By the end of January, ENA dropped to $0.65 after derivatives funding rates turned negative. This shift hit the core mechanism behind Ethena’s synthetic dollar, USDe, which relies on positive funding to generate yield.
By March, the situation worsened. On 3 March, the project unlocked 2.07 billion ENA – more than two-thirds of the existing circulating supply. That move overwhelmed daily trading volumes and drove the price below $0.50 within days. Throughout April and May, ENA struggled to hold above $0.40. With no meaningful change in funding rates, the token hovered near technical support levels before breaking lower.
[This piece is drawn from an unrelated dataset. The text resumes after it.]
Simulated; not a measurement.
{"formula": "V5Mo", "space_group": "C2/m", "property": "relaxed structure and formation energy", "method": {"name": "r²SCAN", "program": "dft", "known_error": "On magnetic metals in our tests, it missed measured formation enthalpies by 0.08 eV per atom and volumes by 2% on average. Its competing phases and elements may have used one too. Put on one zero, their energies agreed within 0.13 meV per atom in nine of ten, but about one magnetic run in fifty ended in another state."}, "notes": ["A learned potential took the relaxation's first steps, and DFT finished it. No distortion of lower symmetry was looked for, except any that an order of spins or orbitals brings, so the crystal may be unstable against one.", "The hull is built from a list of measured and predicted phases of these elements, in the same method. Most of those were relaxed by a learned potential and then loosely by DFT, which in a few left the potential's cell as it was.", "In our tests the cohesive energies of 22 transition metals missed by 0.4 eV per atom on average, and a compound carries its elements' errors in proportion.", "The states at the Fermi level are averaged over about 0.1 eV.", "A label such as V1 counts that element's sites, in the structure's order.", "The formation energy is relative to bcc V and bcc Mo."], "caution": "Some of these results are doubtful; see the notes after them.", "structure": {"cell": {"a": 9.078, "b": 4.224, "c": 5.341, "beta": 126.08}, "sites": [["V", "2a", 0, 0, 0], ["V", "4i", 0.3316, 0, 0.6764], ["V", "4i", 0.3352, 0, 0.1754], ["Mo", "2c", 0, 0, 0.5]], "relaxed_in": "r²SCAN", "before_relaxation": {"source": "a calculated one from the Alexandria database", "space_group": "C2/m", "cell": {"a": 9.07, "b": 4.26, "c": 5.301, "beta": 125.62}, "sites": [["V", "2a", 0, 0, 0], ["V", "4i", 0.3309, 0, 0.6731], ["V", "4i", 0.3358, 0, 0.1734], ["Mo", "2c", 0, 0, 0.5]]}}, "values": {"formation_energy_eV_per_atom": -0.061, "energy_above_hull_meV_per_atom": 3, "cohesive_energy_eV_per_atom": 4.89, "band_gap_eV": 0.0, "states_at_fermi_level_per_eV_per_atom": 1.11, "unenhanced_sommerfeld_coefficient_mJ_per_K2_per_mol_of_atoms": 2.62, "density_g_per_cm3": 7.04, "volume_Å3_per_atom": 13.79, "magnetic_order": "antiferromagnetic", "kind_of_order_is_decided_in_this_method": true, "net_moment_μB_per_formula_unit": 0.0, "dimensions_of_bonding": 3, "is_polar": false, "nearest_neighbours_Å": {"V–Mo": 2.57, "V–V": 2.58}, "neighbours": {"V1": "12 V (6 at 2.58 to 2.60 and 6 at 3.04 to 3.05 Å) and 2 Mo at 2.67 Å", "V2": "3 Mo (1 at 2.57 and 2 at 3.06 Å) and 11 V at 2.58 to 3.05 Å", "V3": "3 Mo (2 at 2.58 and 1 at 3.06 Å) and 11 V at 2.60 to 3.04 Å", "Mo": "14 V (8 at 2.57 to 2.67 and 6 at 3.06 Å)"}, "lowest_mixture_of_other_formulas": [{"formula": "V14Mo", "space_group": "P-1", "share_of_atoms": 0.7, "formation_energy_eV_per_atom": -0.04, "structure_is_from": "our own calculations"}, {"formula": "V3Mo2", "space_group": "R-3m", "share_of_atoms": 0.3, "formation_energy_eV_per_atom": -0.121, "structure_is_by_analogy": true}], "energy_above_that_mixture_meV_per_atom": 3}, "notes_on_the_results": {"notes": ["Another structure of this formula, one built by analogy with a form of VW₄Mo, in space group P-3m1, is level with the crystal, and has nearly the same volume.", "DFT often gives a metal weak moments that the real one lacks, so this one's may not be real."]}, "run_times": {"relaxation_and_ground_state": ["The learned potential PET-OMat, first guess at the structure, which DFT may not use (6 atoms): 9 s on 4 vCPUs (AMD EPYC).", "r²SCAN single point, 10 runs (6 atoms): from 9 s (400 k-points, light settings) to 35 s (400 k-points, spin-polarised, light settings) on 4 vCPUs (AMD EPYC), summing to 2.8 min.", "r²SCAN single point, 6 runs (spin-polarised): from 10 s (6 atoms, 1,152 k-points) to 19 s (12 atoms, 210 k-points, light settings) on 16 vCPUs (AMD EPYC), summing to 93 s.", "r²SCAN relaxation, 10 runs (6 atoms): from 9 s (480 k-points, 8 steps) to 34 s (1,152 k-points, spin-polarised, 5 steps) on 16 vCPUs (AMD EPYC), summing to 3.7 min.", "r²SCAN single point, 6 runs (6 atoms, 400 k-points, spin-polarised, light settings): 79 s to 5.2 min each on 4 vCPUs (AMD EPYC), summing to 17 min.", "r²SCAN single point, 18 runs (12 atoms, spin-polarised, light settings): from 17 s (200 k-points) to 85 s (240 k-points) on 16 vCPUs (AMD EPYC), summing to 16 min.", "r²SCAN single point with band energies (6 atoms, 1,152 k-points, bands at 661 k-points, spin-polarised): 33 s on 16 vCPUs (AMD EPYC).", "Together these used 7.0 vCPU-hours."]}}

June brought more damage. On 5 June, a wallet linked to the project moved 17 million ENA to exchanges, triggering a sharp selloff. Just over a week later, short interest spiked across derivatives platforms. That led to another steep drop, with ENA falling into the $0.27–$0.30 range, close to its all-time low.

Today, ENA trades at $0.28, 77% below its January peak. While the protocol’s total value locked remains high, that has done little to stop the token from shedding value.
Regulatory Warning Signs Add to Pressure
In early 2025, both U.S. and Australian regulators started raising concerns about high-yield stablecoins. These were seen as resembling securities due to their interest-bearing nature. In May, panic within U.S. banking circles over products like USDe, which promise returns far higher than traditional instruments.
The memory of the 2022 Terra-Luna collapse still weighs on the sector. Multiple bills in Congress aim to tighten stablecoin regulations, especially regarding reserve transparency and income generation methods.
This regulatory shadow makes institutional participation less likely. NFTevening highlighted that USDe received a “weak” peg-stability rating from S&P Global. That, along with falling yields, shrinks the user base and puts more pressure on ENA’s price.
Long-Term Recovery Still Skeptical
The current ENA price shows nearly a three-quarter loss since the year began. Optimists believe that most weak hands have exited and that new product launches, like interest-bearing vaults, could help the platform regain stability. Recent reports describe slight improvements in funding rates, which might support a short-term bounce.
Skeptics, however, point to the next unlock cycle. More than 4.5 billion tokens will hit the market between now and April 2026. With funding rates still vulnerable to macro events and regulatory headlines, any gains could be short-lived.
Long-term recovery would require three things to happen at once: consistent net inflows into USDe, stable funding above 4%, and a slower pace of unlocks. Without that, ENA risks further downside, especially if another round of negative funding returns as it did in January.